While there is no limit on the number of dependents 16 and under you can claim, dependents 17 and older are not eligible.
When Will I Get My Money?
Checks are literally "in the mail" to millions of taxpayers, according to the IRS. These payments are being delivered to you if you received a first-round payment earlier in 2020. Direct deposits are being made currently and will continue into next week. Your payment could come in one of three ways—direct deposit, debit card, or paper check.
Are There Income Restrictions?
Yes. If your adjusted gross income (AGI) for 2019 is $75,000 ($150,000 for married couples who file jointly) or less, you will receive the full amount. If your AGI is higher, the amount your receive will be reduced up to $87,000 AGI for single adults, $124,500 for heads of household, and $174,000 for married couples filing jointly. At that point, you will receive nothing. These amounts are lower and more restrictive than those for the first stimulus check through the CARES Act.
What About Social Security Beneficiaries, Railroad Retirees and Veterans Who Do Not Typically File a Return?

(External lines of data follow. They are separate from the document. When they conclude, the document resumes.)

transition-state theory on rev-vdW-DF2 on r2SCAN+rVV10 geometries predicts that one Ar atom in Al2SiO5 (amorphous) (remark: not checked against measurements; a learned potential made the glass; uncertain by an order of magnitude or more; a real film may be far more permeable) has a log10 of the permeability in mol/(m s Pa) (dilute gas, 25 °C, median over 5 cells) of -67.3, a log10 of the permeability in mol/(m s Pa) (dilute gas, 200 °C, median over 5 cells) of -47.8, a log10 of the permeability in mol/(m s Pa) (dilute gas, 400 °C, median over 5 cells) of -37.9 and a log10 of the permeability in mol/(m s Pa) (dilute gas, 900 °C, median over 5 cells) of -27.8.
transition-state theory on PBE0-D3(BJ) on r2SCAN+rVV10 geometries gives one Xe atom in amorphous sp² network of BN (remark: not checked against measurements; the glass is a bond-switching model; uncertain by an order of magnitude or more; a real film may be far more permeable) a log10 of the permeability in mol/(m s Pa) (dilute gas, 25 °C, median over 5 cells) of -86.9, a log10 of the permeability in mol/(m s Pa) (dilute gas, 200 °C, median over 5 cells) of -60.1 and a log10 of the permeability in mol/(m s Pa) (dilute gas, 400 °C, median over 5 cells) of -46.5.
transition-state theory on r2SCAN+rVV10 predicts that one HCl molecule in SiO2 (amorphous) (single-cell bottleneck in a ring containing 9 silicon and 9 oxygen atoms, center-to-nearest-atom distance 2.05 Å in the pristine glass, closest approach 1.70 Å between H and O) (remark: not checked against measurements; a learned potential made the glass; uncertain by an order of magnitude or more; a real film may be far more permeable) has a log10 of the permeability in mol/(m s Pa) (that cell's, dilute gas, 200 °C) of -29.4, a log10 of the permeability in mol/(m s Pa) (that cell's, dilute gas, 400 °C) of -25.3 and a log10 of the permeability in mol/(m s Pa) (that cell's, dilute gas, 900 °C) of -20.9.
transition-state theory on r2SCAN+rVV10 gives one He atom in Al3O3N (amorphous) (passing through one cell's bottleneck, a ring of 4 Al, 1 N and 3 O, centre 1.7 Å from the closest atom of the undisturbed matrix, closest approach of He to Al 1.87 Å) (remark: not checked against measurements; a learned potential made the glass; uncertain by an order of magnitude or more; a real film may be far more permeable) a log10 of the permeability in mol/(m s Pa) (that cell's, dilute gas, 25 °C) of -46.3, a log10 of the permeability in mol/(m s Pa) (that cell's, dilute gas, 200 °C) of -34.2 and a log10 of the permeability in mol/(m s Pa) (that cell's, dilute gas, 400 °C) of -28.1.
transition-state theory on PBE0-D3(BJ) on r2SCAN+rVV10 geometries gives one N2 molecule in non-crystalline SiOCN with 11 atom % H (represented by Si40O40N18C10H14) (remark: not checked against measurements; the glass is a bond-switching model; for the intact gas, which may also react with the glass; uncertain by an order of magnitude or more; a real film may be far more permeable) a log10 of the permeability in mol/(m s Pa) (dilute gas, 25 °C, median over 5 cells) of -30.0, a log10 of the permeability in mol/(m s Pa) (dilute gas, 200 °C, median over 5 cells) of -24.4 and a log10 of the permeability in mol/(m s Pa) (dilute gas, 400 °C, median over 5 cells) of -21.5.
transition-state theory on r2SCAN+rVV10 predicts that one Ne atom in Nb2O5 (amorphous) (single-cell bottleneck in a ring containing 7 niobium and 7 oxygen atoms, center-to-nearest-atom distance 1.17 Å in the pristine glass, closest approach 2.35 Å between Ne and O) (remark: not checked against measurements; a learned potential made the glass; bonds of the glass change; the top is approximate, as no saddle converged; uncertain by an order of magnitude or more; a real film may be far more permeable) has a log10 of the permeability in mol/(m s Pa) (that cell's, dilute gas, 25 °C) of -27.6, a log10 of the permeability in mol/(m s Pa) (that cell's, dilute gas, 200 °C) of -22.4 and a log10 of the permeability in mol/(m s Pa) (that cell's, dilute gas, 400 °C) of -19.8.
transition-state theory on rev-vdW-DF2 on r2SCAN+rVV10 geometries predicts that one CO2 molecule in Si28B6P4O75 model of BPSG with three B and two P for every 14 Si (remark: not checked against measurements; the glass is a bond-switching model; uncertain by an order of magnitude or more; a real film may be far more permeable) has a log10 of the permeability in mol/(m s Pa) (dilute gas, 200 °C, median over 5 cells) of -27.3, a log10 of the permeability in mol/(m s Pa) (dilute gas, 400 °C, median over 5 cells) of -23.8 and a log10 of the permeability in mol/(m s Pa) (dilute gas, 900 °C, median over 5 cells) of -20.2.
transition-state theory on r2SCAN+rVV10 gives one Ne atom in FSG (SiOF) with 7 at.% F (modeled as Si36F8O68) (single-cell bottleneck in a ring containing 8 silicon and 8 oxygen atoms, center-to-nearest-atom distance 2.38 Å in the pristine glass, closest approach 2.58 Å between Ne and O) (remark: not checked against measurements; the glass is a bond-switching model; uncertain by an order of magnitude or more; a real film may be far more permeable) a log10 of the permeability in mol/(m s Pa) (that cell's, dilute gas, 25 °C) of -14.5, a log10 of the permeability in mol/(m s Pa) (that cell's, dilute gas, 200 °C) of -14.1, a log10 of the permeability in mol/(m s Pa) (that cell's, dilute gas, 400 °C) of -13.9 and a log10 of the permeability in mol/(m s Pa) (that cell's, dilute gas, 900 °C) of -13.6.
transition-state theory on r2SCAN+rVV10 gives one NO molecule in hydrogenated amorphous carbon (a-C:H) with 36% H (modelled as C96H54) (at one cell's bottleneck, in a ring of 26 C atoms, centred 1.38 Å from the nearest atom of the undisturbed glass, closest contact N to H 1.56 Å) (remark: not checked against measurements; the glass is a bond-switching model; the search can miss sites where the gas takes an electron or reacts; the barrier is only a lower bound for its path; uncertain by an order of magnitude or more; a real film may be far more permeable) a log10 of the permeability in mol/(m s Pa) (that cell's, dilute gas, 200 °C) of -32.4 and a log10 of the permeability in mol/(m s Pa) (that cell's, dilute gas, 400 °C) of -27.5.
transition-state theory on r2SCAN on r2SCAN+rVV10 geometries predicts that one He atom in amorphous silicon oxycarbide with 9% C and no H (modelled as Si42C10O64) (remark: not checked against measurements; the glass is a bond-switching model; uncertain by an order of magnitude or more; a real film may be far more permeable; in some cells the top is approximate, as no saddle converged) has a log10 of the permeability in mol/(m s Pa) (dilute gas, 25 °C, median over 5 cells) of -15.9, a log10 of the permeability in mol/(m s Pa) (dilute gas, 200 °C, median over 5 cells) of -14.8, a log10 of the permeability in mol/(m s Pa) (dilute gas, 400 °C, median over 5 cells) of -14.2 and a log10 of the permeability in mol/(m s Pa) (dilute gas, 900 °C, median over 5 cells) of -13.6.
transition-state theory on PBE0-D3(BJ) on r2SCAN+rVV10 geometries predicts that one HF molecule in Si30C10O55H30 model of organosilicate glass (SiCOH) with a methyl-to-silicon ratio of 1:3 (remark: not checked against measurements; the glass is a bond-switching model; may hold only below about 10^3 Pa; uncertain by an order of magnitude or more; a real film may be far more permeable; in some cells a lower path may be missing, or the gas only turns or shifts at the saddle) has a log10 of the permeability in mol/(m s Pa) (dilute gas, 25 °C, median over 5 cells) of -12.4.
transition-state theory on r2SCAN+rVV10 predicts that one He atom in non-crystalline SiBCN with 8 atom % H (represented by Si28B24N54C8H10) (at one supercell's bottleneck, ringed by 4 Si, 3 B and 7 N atoms and centred 2.01 Å from the nearest atom of the empty host, with a closest He–N contact of 2.16 Å) (remark: not checked against measurements; the glass is a bond-switching model; uncertain by an order of magnitude or more; a real film may be far more permeable) has a log10 of the permeability in mol/(m s Pa) (that cell's, dilute gas, 25 °C) of -28.8, a log10 of the permeability in mol/(m s Pa) (that cell's, dilute gas, 200 °C) of -23.1 and a log10 of the permeability in mol/(m s Pa) (that cell's, dilute gas, 400 °C) of -20.2.
transition-state theory on r2SCAN on r2SCAN+rVV10 geometries predicts that one Cl2 molecule in organosilicate glass (SiCOH) with CH2 as a quarter of its bridges (modelled as Si32C16O48H32) (remark: not checked against measurements; the glass is a bond-switching model; may hold only below about 10^4 Pa; for the intact gas, which may also react with the glass; may be too low, as a cell with no path isn't counted; uncertain by an order of magnitude or more; a real film may be far more permeable; in some cells one of the path's saddles is unconfirmed, so the barrier may be too low) has a log10 of the permeability in mol/(m s Pa) (dilute gas, 25 °C, median over 2 cells) of -63.7.
transition-state theory on r2SCAN+rVV10 predicts that one H2 molecule in BSG oxide with a 4:15 B-to-Si atomic ratio (simulation cell Si30B8O72) (at one supercell's bottleneck, ringed by 7 Si, 3 B and 10 O atoms and centred 2.49 Å from the nearest atom of the empty host, with a closest H–O contact of 2.40 Å) (remark: not checked against measurements; the glass is a bond-switching model; one of the path's saddles is unconfirmed, so the barrier may be too low; uncertain by an order of magnitude or more; a real film may be far more permeable) has a log10 of the permeability in mol/(m s Pa) (that cell's, dilute gas, 25 °C) of -14.9, a log10 of the permeability in mol/(m s Pa) (that cell's, dilute gas, 200 °C) of -13.9, a log10 of the permeability in mol/(m s Pa) (that cell's, dilute gas, 400 °C) of -13.4 and a log10 of the permeability in mol/(m s Pa) (that cell's, dilute gas, 900 °C) of -12.7.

Most Social Security retirement and disability beneficiaries, railroad retirees and those receiving veterans’ benefits do not need to take any action. You should receive your EIP 2 the same way you receive regular benefits. If you don't receive payment, you can file a 2020 return and claim a refundable rebate.

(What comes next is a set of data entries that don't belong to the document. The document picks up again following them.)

DFT results

Task: estimate the r²SCAN+U result for K4Pu2Br9 (space group P-3c1).
Answer: Pu local moment 5.19 Bohr magnetons

Q: What does r²SCAN+rVV10 give for TiVSe4 (space group C2/m)?
A: The Ti local moment is 0.10 Bohr magnetons and the V local moment is 1.32 Bohr magnetons.

Q: What does r²SCAN give for Y12Fe6Al (space group Im-3)?
A: The Y local moment is -0.14 Bohr magnetons, the Fe local moment is 2.27 Bohr magnetons and the Al local moment is 0.03 Bohr magnetons.

Task: estimate the r²SCAN result for Cs2NaHgF6 (space group Fm-3m).
Answer: Hg local moment 0.29 Bohr magnetons and F local moment 0.12 Bohr magnetons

Simulation summary

Task: estimate the r2SCAN+rVV10 result for Ni5GaSe2 (I4/mmm).
Answer: monolayer strain on release from the crystal -0.4 %, layer-to-layer distance in the crystal 9.13 Å and minimum interatomic separation between neighbouring layers 3.68 Å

Task: estimate the r2SCAN result for Pa (100) (space group I4/mmm, no. 139) (top layer half a plane of Pa, then Pa).
Answer: half the trace of the surface stress tensor (tensile positive) 1.3 N/m

Q: What does r2SCAN+U give for olivine FePO₄ (110) (space group Pnma, no. 62) (top layer half a plane of O, then Fe, half a plane of O and P)?
A: The outward shift δz of outer O atoms with respect to mid-slab is -0.16 Å.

Simulation summary

Y4SeS5 (Cm) by r²SCAN => mean distance from Se to its 4 nearest neighbours 2.876 Å, mean distance from S to its 4 nearest neighbours 2.746 Å
Ag2Al2SeS3 (C2) by HSE => mean distance from Se to its 4 nearest neighbours 2.531 Å, mean distance from S to its 4 nearest neighbours 2.423 Å
Cd5ZnSe4Te2 (Cm) by HSE => mean distance from Se to its 4 nearest neighbours 2.661 Å
Cu2HgSnSe2STe (Cm) by r²SCAN => mean distance from Se to its 4 nearest neighbours 2.546 Å, mean distance from S to its 4 nearest neighbours 2.409 Å
BeZnTeSe (Pmc21) by r²SCAN => mean distance from Se to its 4 nearest neighbours 2.386 Å
Mg2CdZnSe3S (Cm) by r²SCAN => mean distance from Se to its 4 nearest neighbours 2.557 Å, mean distance from S to its 4 nearest neighbours 2.478 Å
Cd3Se2S (Cmc21) by r²SCAN => mean distance from Se to its 4 nearest neighbours 2.655 Å
Hg4STeSe2 (Cm) by r²SCAN => mean distance from Se to its 4 nearest neighbours 2.692 Å, mean distance from Te to its 4 nearest neighbours 2.799 Å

What If I Didn't Register With the Non-Filer's Tool?
If you are otherwise eligible and do not receive a second stimulus check, you can claim a refundable tax credit by filing a 2020 tax return. The IRS should begin accepting 2020 tax returns near the end of January 2021.
Check the Get My Payment Portal
You will be able to check the status of both your first and second Economic Impact Payments (EIPs) by using the Get My Payment tool, available in English and Spanish on IRS.gov. within a few days. The tool is in the process of being updated with new information, and your best bet is to check the site daily.
What About the CASH Act?
H.R. 9501, the CASH Act, was passed by the House of Representatives Dec. 28, 2020 and currently awaits action by the Senate. This bill amends the new law to provide a $2,000 stimulus payment per adult and per each qualifying dependent instead of the current $600.
If this bill were to become law, as currently written, each adult taxpayer and each dependent age 19 or younger (24 if a full time student) would receive $2,000. This would not be on top of the $600 already enacted into law, so if you had already receive $600, you would receive an additional $1,400.